2008A&A...480..703H

Several photometric redshift (photo-z) codes are discussed in the literature and some are publicly available to be used by the community. We analyse the relative performance of different codes in blind applications to ground-based data. In particular, we study how the choice of the code-template combination, the depth of the data, and the filter set influences the photo-z accuracy.We performed a blind test of different photo-z codes on imaging datasets with different depths and filter coverages and compared the results to large spectroscopic catalogues. We analysed the photo-z error behaviour to select cleaner subsamples with more secure photo-z estimates.

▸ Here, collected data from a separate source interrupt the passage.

Lattice="0 9.4193 0 -11.6552 0 0 0 0 24" pbc="T T F"
Al -11.268 1.785 6.799
Al -8.354 1.785 6.799
Al -5.441 1.785 6.799
Al -2.527 1.785 6.799
Al -9.811 4.14 6.799
Al -6.897 4.14 6.799
Al -3.984 4.14 6.799
Al -1.07 4.14 6.799
Al -11.268 6.495 6.799
Al -8.354 6.495 6.799
Al -5.441 6.495 6.799
Al -2.527 6.495 6.799
Al -9.811 8.85 6.799
Al -6.897 8.85 6.799
Al -3.984 8.85 6.799
Al -1.07 8.85 6.799
Cr -11.268 0.193 8.877
Cr -8.355 0.193 8.877
Cr -5.441 0.193 8.877
Cr -2.527 0.193 8.877
Cr -9.812 2.548 8.877
Cr -6.898 2.548 8.877
Cr -3.984 2.548 8.877
Cr -1.07 2.548 8.877
Cr -11.268 4.903 8.877
Cr -8.355 4.903 8.877
Cr -5.441 4.903 8.877
Cr -2.527 4.903 8.877
Cr -9.812 7.258 8.877
Cr -6.898 7.258 8.877
Cr -3.984 7.258 8.877
Cr -1.07 7.258 8.877
C -9.812 0.966 9.951
C -6.898 0.966 9.951
C -3.984 0.966 9.951
C -1.07 0.966 9.951
C -11.268 3.321 9.951
C -8.355 3.321 9.951
C -5.441 3.321 9.951
C -2.527 3.321 9.951
C -9.812 5.676 9.951
C -6.898 5.676 9.951
C -3.984 5.676 9.951
C -1.07 5.676 9.951
C -11.268 8.03 9.951
C -8.355 8.03 9.951
C -5.441 8.03 9.951
C -2.527 8.03 9.951
Cr -11.268 1.74 11.025
Cr -8.354 1.74 11.025
Cr -5.441 1.74 11.025
Cr -2.527 1.74 11.025
Cr -9.811 4.095 11.025
Cr -6.898 4.095 11.025
Cr -3.984 4.095 11.025
Cr -1.07 4.095 11.025
Cr -11.268 6.45 11.025
Cr -8.354 6.45 11.025
Cr -5.441 6.45 11.025
Cr -2.527 6.45 11.025
Cr -9.811 8.805 11.025
Cr -6.898 8.805 11.025
Cr -3.984 8.805 11.025
Cr -1.07 8.805 11.025
Al -11.269 0.129 13.098
Al -8.355 0.129 13.098
Al -5.441 0.129 13.098
Al -2.527 0.129 13.098
Al -9.812 2.483 13.098
Al -6.898 2.483 13.098
Al -3.984 2.483 13.098
Al -1.071 2.483 13.098
Al -11.269 4.838 13.098
Al -8.355 4.838 13.098
Al -5.441 4.838 13.098
Al -2.527 4.838 13.098
Al -9.812 7.193 13.098
Al -6.898 7.193 13.098
Al -3.984 7.193 13.098
Al -1.071 7.193 13.098
Cr -11.266 1.724 15.203
Cr -8.352 1.724 15.203
Cr -5.438 1.724 15.203
Cr -2.524 1.724 15.203
Cr -9.809 4.079 15.203
Cr -6.895 4.079 15.203
Cr -3.981 4.079 15.203
Cr -1.067 4.079 15.203
Cr -11.266 6.434 15.203
Cr -8.352 6.434 15.203
Cr -5.438 6.434 15.203
Cr -2.524 6.434 15.203
Cr -9.809 8.789 15.203
Cr -6.895 8.789 15.203
Cr -3.981 8.789 15.203
Cr -1.067 8.789 15.203
C -9.811 0.955 16.302
C -6.897 0.955 16.302
C -3.983 0.955 16.302
C -1.069 0.955 16.302
C -11.268 3.309 16.302
C -8.354 3.309 16.302
C -5.44 3.309 16.302
C -2.526 3.309 16.302
C -9.811 5.664 16.302
C -6.897 5.664 16.302
C -3.983 5.664 16.302
C -1.069 5.664 16.302
C -11.268 8.019 16.302
C -8.354 8.019 16.302
C -5.44 8.019 16.302
C -2.526 8.019 16.302
Cr -11.267 0.185 17.322
Cr -8.353 0.185 17.322
Cr -5.439 0.185 17.322
Cr -2.526 0.185 17.322
Cr -9.81 2.54 17.322
Cr -6.896 2.54 17.322
Cr -3.982 2.54 17.322
Cr -1.069 2.54 17.322
Cr -11.267 4.895 17.322
Cr -8.353 4.895 17.322
Cr -5.439 4.895 17.322
Cr -2.526 4.895 17.322
Cr -9.81 7.25 17.322
Cr -6.896 7.25 17.322
Cr -3.982 7.25 17.322
Cr -1.069 7.25 17.322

We consider Hyperz, BPZ, and the code used in the CADIS, COMBO-17, and HIROCS surveys. The photo-z error estimates of the three codes do not correlate tightly with the accuracy of the photo-z's. While very large errors sometimes indicate a true catastrophic photo-z failure, smaller errors are usually not meaningful. For any given dataset, we find significant differences in redshift accuracy and outlier rates between the different codes when compared to spectroscopic redshifts. However, different codes excel in different regimes. The agreement between different sets of photo-z's is better for the subsample with secure spectroscopic redshifts than for the whole catalogue. Outlier rates in the latter are typically larger by at least a factor of two. Running today's photo-z codes on well-calibrated ground-based data can lead to reasonable accuracy. The actual performance on a given dataset is largely dependent on the template choice and on realistic instrumental response curves. The photo-z error estimation of today's codes from the probability density function is not reliable, and reported errors do not correlate tightly with accuracy. It would be desirable to improve this aspect for future applications so as to get a better handle on rejecting objects with grossly inaccurate photo-z's. The secure spectroscopic subsamples commonly used for assessments of photo-z accuracy may be biased toward objects for which the photo-z's are easier to estimate than for a complete flux-limited sample, resulting in very optimistic estimates.